WORK ITEM => Using the pea and spinach recipe below, explain in one sentence why the plastic wrap over the dish is pierced once with a knife.

SELECTED TEXT =>
Hands On: 18 Minutes
Total: 18 Minutes

Nutritional Information

Amount per serving
  • Calories: 137
  • Fat: 6.2g
  • Saturated fat: 1.3g
  • Sodium: 239mg

Ingredients

  • 1 (14.4-ounce) package frozen petite green peas
  • 1/4 cup water
  • 2 cups fresh baby spinach
  • 1 1/2 teaspoons extra-virgin olive oil
  • 1 garlic clove, minced
  • 1 tablespoon extra-virgin olive oil
  • 1 garlic clove, minced
  • 1 cup ice water
  • 1 tablespoon chopped fresh mint
  • 1 tablespoon fresh lemon juice
  • 1/4 teaspoon salt
  • 2 tablespoons half-and-half
  • 1/4 teaspoon freshly ground black pepper

Preparation

  1. 1. Reserve 1/2 cup peas from package. Place remaining peas and 1/4 cup water in a microwave-safe dish. Cover with plastic wrap; pierce once with a knife to vent. Microwave at HIGH 5 minutes. Add spinach; cover and microwave at HIGH 2 minutes. Drain and rinse well with cold water; drain.
  2. 2. While peas cook, heat a small skillet over medium-high heat. Add 1 1/2 teaspoons extra-virgin olive oil to pan; swirl to coat. Add reserved 1/2 cup peas and 1 minced garlic clove; sauté 4 minutes or until peas begin to brown, stirring frequently. Set aside.

EXTRACTED ENTRIES =>
Relaxed structures from a DFT study of interstitial F at the threading screw (c-type) dislocation in GaN (P63mc)

They can include metastable forms and reference structures, such as a clean host or a free molecule. Learned potentials proposed many of the starting structures, and made any amorphous part.

The defect in the dipole's cell (FGa336N336, charge -1), relaxed in r2SCAN:
673
Lattice="17.5781 -19.2567 2.5678 20.6375 19.2567 -2.5087 0 0 10.3674" pbc="T T T"
N 16.965 10.534 -1.314
N 23.307 10.58 -1.306
N 15.38 13.297 -1.339
N 24.9 13.333 -1.291
N 20.137 10.556 -1.232
N 18.55 13.313 -1.162
N 21.725 13.33 -1.15
N 23.302 16.094 -0.982
Ga 13.745 8.7 -0.894
Ga 26.52 8.732 -0.907
N 20.126 16.084 -0.928
Ga 15.345 11.448 -0.763
Ga 24.888 6.03 -0.7
Ga 16.937 8.701 -0.667
Ga 23.315 8.745 -0.674
Ga 24.926 11.479 -0.736
Ga 15.337 5.95 -0.648
Ga 20.129 8.72 -0.593
Ga 18.535 11.46 -0.597
Ga 21.728 11.477 -0.59
Ga 18.532 5.963 -0.507
Ga 21.719 5.983 -0.524
Ga 16.939 14.207 -0.53
Ga 23.326 14.223 -0.503
Ga 23.301 3.248 -0.379
Ga 20.131 14.215 -0.44
Ga 16.943 3.213 -0.326
Ga 20.128 3.225 -0.289
N 4.26 3.246 -0.247
Ga 18.524 16.956 -0.211
Ga 21.713 16.965 -0.211
Ga 12.195 0.462 0.024
Ga 15.374 0.466 -0.008
Ga 18.548 0.469 -0.001
Ga 21.705 0.484 -0.001
N 32.844 3.219 -0.032
N 7.5 3.234 0.065
N 9.267 0.389 0.238
Ga 2.644 2.292 0.236
Ga 23.365 -2.266 0.371
Ga 5.834 2.289 0.358
Ga 34.482 2.27 0.379
N 31.231 5.957 0.441
N 28.238 -3.186 0.538
Ga 13.821 -2.287 0.479
N 9.053 5.955 0.514
Ga 26.549 -2.253 0.599
Ga 31.294 2.26 0.611
N 29.603 3.192 0.556
N 10.618 8.709 0.716
N 29.656 8.727 0.714
Ga 24.975 -5.008 0.796
N 8.951 -3.148 0.775
N 10.739 3.217 0.816
Ga 32.874 5.009 0.825
N 29.782 -5.952 0.864
N 7.433 -5.925 0.914
Ga 12.243 -5.028 0.903
Ga 10.635 -2.246 0.937
Ga 9.052 2.387 0.879
Ga 7.395 5.036 0.881
N 28.065 5.958 0.891
N 12.218 5.947 0.985
N 26.484 8.731 1.049
Ga 10.651 -7.775 1.13
Ga 26.565 -7.774 1.103
N 13.789 8.699 1.061
Ga 28.136 -4.991 1.237
Ga 8.984 7.784 1.164
N 15.387 11.445 1.188
N 24.9 11.497 1.219
N 5.821 -3.164 1.317
N 31.363 -3.171 1.256
N 26.482 3.178 1.271
Ga 29.712 4.995 1.263
N 15.365 5.921 1.309
N 24.888 5.966 1.252
N 16.959 8.688 1.286
N 23.305 8.729 1.279
Ga 9.066 -4.987 1.358
N 13.794 3.138 1.444
Ga 10.58 5.026 1.402
N 18.542 5.934 1.447
N 21.718 5.951 1.431
N 20.132 8.709 1.36
N 18.551 11.464 1.356
N 21.723 11.483 1.363
N 16.979 14.226 1.422
Ga 7.48 -7.772 1.488
Ga 29.734 -7.788 1.484
N 29.597 -0.318 1.464
N 28.242 0.326 1.467
Ga 28.114 7.792 1.517
N 20.142 14.236 1.512
N 23.315 14.252 1.452
N 34.525 -3.175 1.562
N 16.962 3.166 1.63
N 23.32 3.183 1.58
Ga 12.16 7.789 1.555
N 7.168 -0.372 1.666
N 20.14 3.179 1.667
Ga 13.754 10.537 1.679
Ga 26.524 10.562 1.704
N 18.563 16.992 1.74
N 21.727 17.001 1.742
Ga 31.325 -5.051 1.757
Ga 5.881 -5.032 1.784
Ga 29.696 -2.293 1.756
N 4.175 -0.39 1.811
Ga 28.15 2.299 1.767
Ga 26.521 5.057 1.779
Ga 24.925 7.815 1.831
Ga 7.402 -2.253 1.89
N 1.039 -0.41 1.864
N 32.885 -0.398 1.878
N 36.083 -0.415 1.94
N 15.404 0.394 1.947
N 24.957 0.406 1.883
Ga 13.746 5.028 1.878
Ga 15.343 7.782 1.856
Ga 16.95 10.527 1.915
Ga 23.333 10.563 1.924
Ga 15.368 13.265 1.886
Ga 24.934 13.316 1.936
N 12.248 0.292 1.978
N 18.573 0.417 1.954
N 21.756 0.423 1.952
Ga 18.541 7.789 2.004
Ga 21.734 7.804 1.996
Ga 20.14 10.547 1.998
Ga 12.225 2.22 2.06
Ga 16.944 5.04 2.101
Ga 23.33 5.056 2.06
Ga 18.546 13.287 2.068
Ga 21.738 13.303 2.079
Ga 4.257 -2.279 2.193
Ga 32.908 -2.298 2.224
Ga 24.939 2.305 2.237
N 2.627 2.353 2.192
Ga 20.139 5.049 2.155
Ga 23.333 16.056 2.245
N 15.422 -16.022 2.301
N 18.627 -16.017 2.252
N 17.009 -2.341 2.273
N 20.199 -2.331 2.252
N 23.406 -2.332 2.328
Ga 8.808 0.343 2.313
Ga 15.374 2.287 2.319
N 34.441 2.34 2.337
N 5.809 2.381 2.307
Ga 20.141 16.041 2.301
N 13.833 -2.364 2.43
Ga 18.556 2.298 2.391
Ga 21.744 2.307 2.376
N 17.009 -13.287 2.498
N 20.219 -13.281 2.512
N 18.609 -5.076 2.481
N 21.809 -5.067 2.534
N 13.795 -13.294 2.637
N 18.61 -10.549 2.605
N 17.008 -7.817 2.626
N 20.212 -7.809 2.618
N 15.415 -5.085 2.579
N 26.645 -2.388 2.556
Ga 2.612 0.464 2.596
Ga 5.724 0.475 2.588
N 31.201 2.397 2.568
N 23.43 -13.283 2.698
N 15.403 -10.557 2.675
N 21.818 -10.543 2.689
Ga 16.996 -0.457 2.695
Ga 26.545 -0.481 2.665
Ga 20.171 -0.449 2.691
Ga 23.362 -0.437 2.706
Ga 34.482 0.442 2.702
Ga 31.301 0.487 2.668
Ga 37.667 0.454 2.677
Ga 17.031 -16.97 2.804
N 13.81 -7.821 2.786
N 23.415 -7.799 2.764
N 25.011 -5.052 2.751
Ga 13.841 -0.462 2.752
N 8.964 2.269 2.834
N 7.422 5.061 2.834
N 32.84 5.059 2.781
N 12.198 -10.544 2.893
N 25.02 -10.541 2.929
N 12.231 -5.094 2.855
N 10.68 -2.422 2.896
Ga 18.611 -3.205 2.972
Ga 21.8 -3.19 3.008
Ga 4.207 3.215 2.98
Ga 15.422 -14.227 3.117
Ga 18.612 -14.218 3.059
N 10.61 -7.775 3.087
N 26.61 -7.78 3.06
Ga 15.44 -3.215 3.062
Ga 10.718 -0.537 3.108
N 9.029 7.765 3.122
Ga 21.798 -14.215 3.151
Ga 17.016 -11.473 3.232
Ga 20.204 -11.463 3.242
Ga 17.025 -5.966 3.199
Ga 20.207 -5.952 3.181
N 28.225 -5.019 3.201
Ga 25.008 -3.161 3.195
Ga 32.839 3.165 3.212
N 29.624 5.027 3.228
Ga 15.428 -8.727 3.334
Ga 18.613 -8.714 3.255
Ga 21.798 -8.704 3.328
Ga 23.393 -5.938 3.318
N 9.013 -4.993 3.319
Ga 7.379 3.181 3.276
Ga 13.825 -11.479 3.373
Ga 23.387 -11.46 3.41
N 7.435 -7.756 3.445
N 29.787 -7.793 3.44
Ga 13.851 -5.981 3.377
Ga 12.302 -3.245 3.361
N 10.623 4.97 3.364
N 12.2 7.748 3.513
N 28.065 7.801 3.473
Ga 12.237 -8.715 3.558
Ga 24.98 -8.699 3.552
Ga 26.571 -5.925 3.635
N 13.792 10.514 3.636
Ga 10.647 -11.482 3.657
Ga 10.656 -5.94 3.72
N 31.408 -5.058 3.704
N 5.85 -4.981 3.742
N 29.939 -2.268 3.668
N 27.907 2.274 3.679
N 26.441 5.064 3.725
Ga 8.977 5.926 3.738
Ga 31.279 5.929 3.669
N 26.489 10.568 3.659
Ga 28.252 -3.188 3.824
N 7.436 -2.171 3.849
Ga 29.592 3.193 3.842
N 13.789 4.984 3.836
N 15.374 7.758 3.811
N 24.887 7.818 3.782
N 15.418 13.246 3.836
Ga 9.064 -8.703 3.887
Ga 28.149 -8.707 3.896
N 21.721 7.795 3.948
Ga 10.568 8.696 3.943
Ga 29.701 8.713 3.94
N 16.98 10.514 3.867
N 23.313 10.57 3.877
N 24.903 13.33 3.892
Ga 9.084 -3.169 3.979
N 12.236 2.175 4.005
Ga 10.562 3.137 4.008
N 23.292 5.036 4.012
N 18.553 7.772 3.956
N 20.144 10.548 3.951
N 18.564 13.301 4.021
N 21.732 13.324 4.033
Ga 29.751 -5.964 4.091
Ga 7.481 -5.935 4.141
N 4.265 -2.232 4.149
N 16.958 5.009 4.055
N 20.13 5.024 4.107
Ga 28.097 5.97 4.119
N 32.994 -2.257 4.172
N 24.853 2.262 4.186
Ga 12.149 5.93 4.213
N 23.309 16.091 4.201
N 15.372 2.244 4.273
N 18.543 2.262 4.344
N 21.707 2.271 4.326
Ga 13.747 8.689 4.29
Ga 26.519 8.728 4.277
N 20.142 16.077 4.255
Ga 15.362 11.417 4.419
Ga 24.928 11.476 4.447
Ga 31.375 -3.261 4.502
Ga 5.904 -3.178 4.542
N 2.667 0.505 4.546
N 5.861 0.539 4.52
Ga 26.472 3.267 4.519
Ga 15.339 5.945 4.536
Ga 24.903 5.999 4.477
Ga 16.944 8.689 4.517
Ga 23.322 8.734 4.507
N 26.318 -0.592 4.565
N 16.961 -0.496 4.648
N 20.132 -0.49 4.641
N 23.279 -0.491 4.647
N 34.566 0.496 4.643
N 37.711 0.497 4.626
N 31.525 0.595 4.567
Ga 20.134 8.713 4.59
Ga 18.543 11.451 4.585
Ga 21.733 11.471 4.592
Ga 16.952 14.191 4.649
N 13.768 -0.513 4.707
Ga 13.736 3.199 4.667
Ga 18.536 5.958 4.677
Ga 21.726 5.974 4.66
Ga 20.138 14.209 4.742
Ga 23.33 14.221 4.68
N 17.012 -16.916 4.761
Ga 34.535 -3.226 4.793
Ga 29.942 -0.494 4.82
Ga 27.9 0.5 4.823
Ga 23.314 3.231 4.811
N 18.59 -3.233 4.927
Ga 7.514 -0.403 4.904
N 4.259 3.245 4.937
Ga 16.944 3.21 4.858
Ga 20.132 3.221 4.896
N 18.608 -14.173 5.014
N 15.386 -3.238 5.018
N 21.795 -3.23 4.963
Ga 4.272 -0.449 5.045
Ga 18.543 16.953 4.966
Ga 21.722 16.964 4.971
N 15.405 -14.183 5.072
N 21.805 -14.164 5.104
N 20.208 -5.968 5.135
Ga 1.081 -0.46 5.091
Ga 32.965 -0.475 5.136
N 10.466 -0.408 5.088
Ga 24.882 0.479 5.142
N 17.006 -11.445 5.186
N 20.21 -11.437 5.195
N 18.609 -8.706 5.208
N 17.001 -5.973 5.153
N 25.015 -3.234 5.155
Ga 36.128 -0.471 5.164
Ga 12.195 0.461 5.207
Ga 15.375 0.464 5.175
Ga 18.552 0.467 5.18
Ga 21.718 0.476 5.176
N 7.5 3.234 5.248
N 32.83 3.237 5.172
N 13.801 -11.452 5.328
N 15.403 -8.712 5.288
N 21.815 -8.705 5.282
N 13.794 -5.969 5.333
N 23.418 -5.968 5.275
N 12.165 -3.211 5.324
N 23.413 -11.446 5.364
N 9.268 0.389 5.42
Ga 2.643 2.291 5.419
Ga 15.412 -16.064 5.529
Ga 18.605 -16.049 5.481
N 12.198 -8.708 5.514
N 25.017 -8.716 5.509
Ga 17.001 -2.289 5.502
Ga 20.187 -2.283 5.48
Ga 5.834 2.289 5.541
N 10.605 -11.47 5.614
N 26.625 -5.963 5.593
Ga 23.38 -2.265 5.55
Ga 34.468 2.268 5.558
N 31.223 5.966 5.627
Ga 17.009 -13.306 5.727
Ga 20.195 -13.294 5.741
N 10.592 -5.939 5.678
Ga 18.607 -5.039 5.71
Ga 13.822 -2.287 5.662
N 9.052 5.954 5.697
Ga 18.605 -10.547 5.835
N 9.021 -8.701 5.843
Ga 20.202 -7.789 5.847
Ga 15.423 -5.044 5.809
Ga 21.796 -5.03 5.761
N 28.285 -3.206 5.761
Ga 26.585 -2.26 5.803
Ga 31.259 2.265 5.815
N 29.558 3.211 5.779
Ga 13.82 -13.317 5.865
Ga 23.378 -13.298 5.924
Ga 15.418 -10.556 5.905
Ga 21.793 -10.541 5.918
N 28.194 -8.737 5.853
Ga 17.015 -7.797 5.856
N 10.617 8.707 5.9
N 29.657 8.738 5.896
Ga 13.83 -7.799 6.016
Ga 23.389 -7.784 5.993
N 29.795 -5.988 6.046
Ga 24.98 -5.019 5.98
N 8.952 -3.148 5.958
N 10.739 3.217 6
Ga 32.869 5.021 6.009
Ga 12.234 -10.556 6.12
N 7.434 -5.926 6.097
Ga 12.243 -5.028 6.086
Ga 10.636 -2.246 6.12
Ga 9.051 2.387 6.062
Ga 7.394 5.035 6.065
N 28.052 5.993 6.074
Ga 24.978 -10.549 6.156
N 12.216 5.947 6.169
N 13.787 8.696 6.246
N 26.479 8.746 6.233
Ga 10.65 -7.777 6.313
Ga 26.567 -7.781 6.286
Ga 8.983 7.783 6.348
Ga 28.157 -5.012 6.42
N 31.453 -3.311 6.446
Ga 29.69 5.016 6.446
N 24.85 6.017 6.428
N 15.394 11.424 6.373
N 24.898 11.504 6.403
Ga 9.066 -4.988 6.542
N 5.824 -3.165 6.501
N 26.392 3.32 6.462
N 15.362 5.921 6.492
N 16.959 8.682 6.471
N 20.127 8.711 6.543
N 23.291 8.748 6.46
N 18.552 11.46 6.539
N 21.719 11.49 6.546
N 13.791 3.139 6.628
Ga 10.579 5.026 6.586
N 18.538 5.935 6.631
N 21.706 5.961 6.614
N 16.982 14.211 6.606
N 23.314 14.255 6.635
Ga 7.48 -7.774 6.671
Ga 29.735 -7.811 6.668
N 34.561 -3.198 6.746
N 30.251 -0.596 6.658
N 27.577 0.609 6.657
Ga 12.158 7.788 6.74
Ga 28.113 7.815 6.702
N 20.142 14.236 6.696
N 7.17 -0.372 6.849
N 16.955 3.167 6.814
N 23.285 3.205 6.764
Ga 31.364 -5.129 6.932
Ga 29.868 -2.323 6.941
N 20.125 3.185 6.85
Ga 13.752 10.534 6.863
Ga 26.523 10.572 6.889
N 18.565 16.99 6.923
N 21.727 17.002 6.926
Ga 5.883 -5.033 6.967
N 1.063 -0.412 7.045
N 4.184 -0.391 6.994
Ga 27.978 2.33 6.951
Ga 26.483 5.136 6.955
Ga 15.341 7.781 7.039
Ga 24.909 7.846 7.013
Ga 7.404 -2.254 7.073
N 33.058 -0.41 7.081
N 36.149 -0.421 7.118
N 15.395 0.395 7.13
N 18.549 0.418 7.135
N 21.689 0.428 7.13
N 24.781 0.418 7.087
Ga 13.744 5.028 7.062
Ga 16.954 10.518 7.101
Ga 23.327 10.574 7.108
Ga 15.382 13.234 7.076
Ga 24.933 13.321 7.121
N 12.244 0.292 7.162
Ga 12.222 2.22 7.243
Ga 23.319 5.072 7.239
Ga 18.54 7.788 7.188
Ga 21.729 7.812 7.178
Ga 20.14 10.548 7.182
Ga 16.94 5.041 7.285
Ga 20.133 5.053 7.338
Ga 18.551 13.282 7.251
Ga 21.737 13.306 7.263
N 18.625 -16.018 7.436
Ga 4.261 -2.28 7.376
N 20.186 -2.333 7.437
Ga 32.938 -2.312 7.375
Ga 24.909 2.317 7.387
N 2.633 2.354 7.376
Ga 23.333 16.057 7.429
N 15.415 -16.023 7.484
N 17.003 -2.341 7.457
N 23.377 -2.336 7.51
Ga 8.809 0.344 7.495
Ga 15.369 2.287 7.503
N 34.47 2.343 7.518
N 5.813 2.382 7.49
Ga 20.143 16.04 7.484
N 13.831 -2.363 7.614
Ga 18.546 2.299 7.573
Ga 21.726 2.309 7.553
N 17.007 -13.288 7.681
N 20.218 -13.282 7.696
N 18.606 -5.078 7.664
N 21.803 -5.074 7.716
N 13.795 -13.288 7.821
N 18.609 -10.55 7.788
N 17.008 -7.818 7.809
N 20.21 -7.812 7.801
N 15.414 -5.085 7.762
N 26.611 -2.322 7.774
Ga 26.459 -0.374 7.787
Ga 31.381 0.377 7.787
Ga 2.626 0.465 7.78
Ga 5.729 0.476 7.772
N 31.235 2.329 7.786
N 23.429 -13.284 7.881
N 15.403 -10.555 7.859
N 21.817 -10.544 7.872
N 23.413 -7.8 7.948
N 25.007 -5.051 7.935
Ga 13.836 -0.462 7.936
Ga 16.983 -0.457 7.879
Ga 20.135 -0.45 7.874
Ga 23.272 -0.44 7.881
Ga 34.569 0.445 7.877
Ga 37.703 0.455 7.86
Ga 17.027 -16.971 7.987
N 13.81 -7.82 7.97
N 12.231 -5.093 8.038
N 8.966 2.27 8.018
N 7.423 5.063 8.018
N 32.843 5.057 7.965
N 12.198 -10.541 8.077
N 25.019 -10.543 8.113
N 10.679 -2.422 8.08
Ga 18.611 -14.219 8.243
N 26.607 -7.783 8.244
Ga 15.436 -3.216 8.246
Ga 18.603 -3.208 8.156
Ga 21.784 -3.199 8.189
Ga 4.21 3.217 8.164
Ga 15.418 -14.227 8.299
Ga 21.797 -14.216 8.335
N 10.61 -7.771 8.27
Ga 10.717 -0.536 8.293
N 9.03 7.769 8.306
Ga 17.015 -11.473 8.415
Ga 20.203 -11.464 8.425
Ga 18.612 -8.716 8.438
Ga 17.022 -5.967 8.383
Ga 20.203 -5.957 8.365
N 28.217 -5.027 8.381
Ga 24.985 -3.153 8.355
Ga 32.861 3.156 8.371
N 29.631 5.034 8.407
Ga 15.427 -8.726 8.518
Ga 21.797 -8.705 8.511
Ga 23.39 -5.939 8.501
N 9.013 -4.991 8.503
Ga 12.3 -3.245 8.545
Ga 7.381 3.182 8.461
N 10.624 4.972 8.547
Ga 13.825 -11.476 8.557
Ga 23.387 -11.461 8.594
N 7.435 -7.75 8.628
N 29.783 -7.799 8.626
Ga 13.85 -5.981 8.561
Ga 12.236 -8.713 8.742
Ga 24.978 -8.7 8.736
N 12.199 7.754 8.697
N 28.068 7.807 8.659
Ga 10.645 -11.476 8.84
Ga 26.563 -5.928 8.814
Ga 31.286 5.931 8.848
N 13.786 10.53 8.818
N 26.488 10.572 8.844
Ga 10.656 -5.938 8.903
N 31.425 -5.124 8.889
N 5.849 -4.978 8.925
Ga 28.197 -3.182 8.948
N 29.96 -2.411 8.913
F 28.918 0 8.881
N 27.886 2.416 8.924
N 26.423 5.131 8.911
Ga 8.978 5.929 8.922
N 7.435 -2.17 9.033
Ga 29.648 3.188 8.966
N 13.789 4.986 9.019
N 15.371 7.764 8.995
N 24.877 7.841 8.967
Ga 9.065 -8.696 9.07
Ga 28.145 -8.71 9.081
N 18.546 7.781 9.141
N 21.716 7.804 9.132
Ga 10.569 8.703 9.127
Ga 29.704 8.716 9.125
Ga 9.083 -3.167 9.163
N 12.237 2.176 9.188
Ga 10.563 3.139 9.192
N 16.956 5.012 9.239
N 23.287 5.054 9.196
Ga 29.74 -5.968 9.275
Ga 7.481 -5.931 9.325
N 33.002 -2.293 9.343
N 4.265 -2.231 9.333
N 20.126 5.03 9.291
Ga 28.108 5.974 9.303
N 24.844 2.3 9.355
Ga 12.149 5.934 9.396
N 15.372 2.245 9.456
N 18.542 2.263 9.528
N 21.703 2.275 9.51
Ga 31.426 -3.36 9.675
Ga 5.904 -3.176 9.726
N 2.667 0.506 9.732
N 5.861 0.539 9.704
Ga 26.421 3.366 9.691
N 16.959 -0.496 9.834
N 20.128 -0.489 9.829
N 23.261 -0.492 9.838
N 26.354 -0.463 9.779
N 31.486 0.466 9.779
N 34.581 0.498 9.834
N 37.714 0.496 9.814
N 17.025 -16.914 9.945
N 13.768 -0.512 9.892
Ga 13.736 3.2 9.851
Ga 34.546 -3.241 9.97
Ga 30.15 -0.811 9.978
Ga 27.691 0.814 9.983
N 18.587 -3.234 10.111
N 21.788 -3.23 10.147
Ga 7.513 -0.403 10.089
N 18.611 -14.17 10.197
N 15.385 -3.238 10.202
Ga 4.273 -0.449 10.23
N 15.411 -14.177 10.255
N 21.807 -14.162 10.288
N 17.001 -5.973 10.337
N 20.207 -5.968 10.319
N 25.001 -3.215 10.319
Ga 1.084 -0.461 10.278
Ga 33.022 -0.506 10.283
N 10.466 -0.408 10.273
Ga 24.821 0.512 10.289
N 17.008 -11.442 10.369
N 20.212 -11.435 10.378
N 18.609 -8.705 10.392
Ga 36.139 -0.478 10.354
N 13.802 -11.452 10.513
N 23.414 -11.444 10.548
N 15.403 -8.711 10.472
N 21.816 -8.702 10.466
N 13.794 -5.969 10.517
N 23.418 -5.961 10.458
N 12.165 -3.21 10.508
Ga 15.428 -16.055 10.71
Ga 18.613 -16.046 10.664
N 12.198 -8.707 10.698
N 25.018 -8.712 10.693
Ga 16.999 -2.288 10.686
Ga 20.182 -2.283 10.664
N 10.607 -11.467 10.798
N 26.618 -5.953 10.775
Ga 17.013 -13.302 10.911
Ga 20.198 -13.292 10.925
N 10.591 -5.938 10.862
Ga 18.605 -5.039 10.895
Ga 21.792 -5.03 10.947
Ga 13.823 -13.318 11.047
Ga 18.607 -10.545 11.018
N 9.021 -8.698 11.027
N 28.194 -8.725 11.038
Ga 17.015 -7.797 11.04
Ga 20.202 -7.788 11.032
Ga 15.422 -5.044 10.993
Ga 23.379 -13.296 11.108
Ga 15.419 -10.556 11.089
Ga 21.794 -10.539 11.102
Ga 13.83 -7.799 11.2
Ga 23.39 -7.78 11.177
Ga 12.235 -10.555 11.304
Ga 24.979 -10.546 11.34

SOLUTION FOR THIS PROBLEM => The plastic wrap is pierced once with a knife to vent the covered dish of peas and water, which is then microwaved at HIGH for 5 minutes.